AVOID PRINT AT ALL COST! (Feat. Airflow)
It's been about a month since I delved into Airflow. Overall, I am satisfied (or overwhelmed) by the vast functionality it opened the door for me.
Having said that, Airflow is never an easy solution to begin with. Rather, it requires its users to be equipped with its weird (at least for me) sense of time concept. See my last post about that.
Unfortunately, it's not the only hardship at all.
Logging
Initially, one of the reasons why I switched to Airflow was its ability to record all the logs without any hassle.
All the print() outputs on the stdout are recorded into the Airflow without any effort. Looks cool, Huh?
Well, there's a catch. Even bigger if you want the real-time log monitoring.
No real-time print()
While I type tail -f attempt=1.log to monitor a program run with Airflow, some outputs are logged in burst rather than in real-time.
All of them are with Iterator.
Airflow recorded the print() within an Iterator only when the it is completed. It was bugging me as it often involved more than thousands of rows. The famous tqdm had the same effect as print() in terms of non real-time log fetching.
As the use of tqdm was essential for my program (dealing with some thousands of rows), I tested various methods including yield command hoping to have the desirable real-time log fetching to no avail.
logging to the rescue
It turned out that logging was the game changer.
As I replaced print() with logging.info(), the delayed log fetching went away.
When it comes to tqdm, I couldn't find the equivalent way to resolve the issue with the module.
However, enlighten module, albeit tinier functionalities provided, can be used to employ logging.info() with the equivalent output as in tqdm.

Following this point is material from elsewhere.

Computed values

ZnHgSe2 (Cm), +2% uniaxial strain parallel to [001] / LDA / minimum optical phonon frequency ω_min at the Γ point (imaginary modes negative) 20.22 cm-1
In2Ga3SbAs4 (R3m) / HSE06 / E_f -0.32 eV per atom
rock-salt ZrN (Fm-3m), +3% biaxial strain in the (111) plane / LDA / average DOS within approximately ±0.2 eV of the Fermi level 0.318 states/eV per atom / mean Fermi velocity ⟨vF⟩ 10.16 10⁵ m/s / ħω_p (directional average) 8.628 eV / Drude plasma frequency for light polarized in the basal plane 8.555 eV / ħω_p,c 8.774 eV / direction-averaged ρλ 6.908 10⁻¹⁶ Ω m²; vs measured: ZrN (Fm-3m): plasma energy = 7.35 eV (film, 295 K, Drude-Lorentz fit to published optical spectra), plasma energy = 8.07 eV (at room temperature, by spectroscopic ellipsometry, on an epitaxial film), plasma energy = 8.08 eV (film, Drude-Lorentz fit to a published dielectric function)
V4WAl (P4/mmm) / PBEsol / average DOS within approximately ±0.4 eV of the Fermi level 0.959 states/eV per atom / highest phonon frequency at q = 0 for the cell used in the calculation 366.2 cm-1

This will be posted in a separate post.
logging within a program
For simplicity, one can just use the syntax logging.info().
However, as that log is recorded within the Airflow log, this method will complicates the log by added field of log level, log name in addition to the core message to be recorded.
Therefore, I would recommend to include the message only.
import logging
 
logging.basicConfig(level=logging.INFO, format='%(message)s')
logger = logging.getLogger()
logger.info('Some message to be logged.')[2022-12-06T12:32:20.334+0000] {logging_mixin.py:137} INFO - Some message to be logged.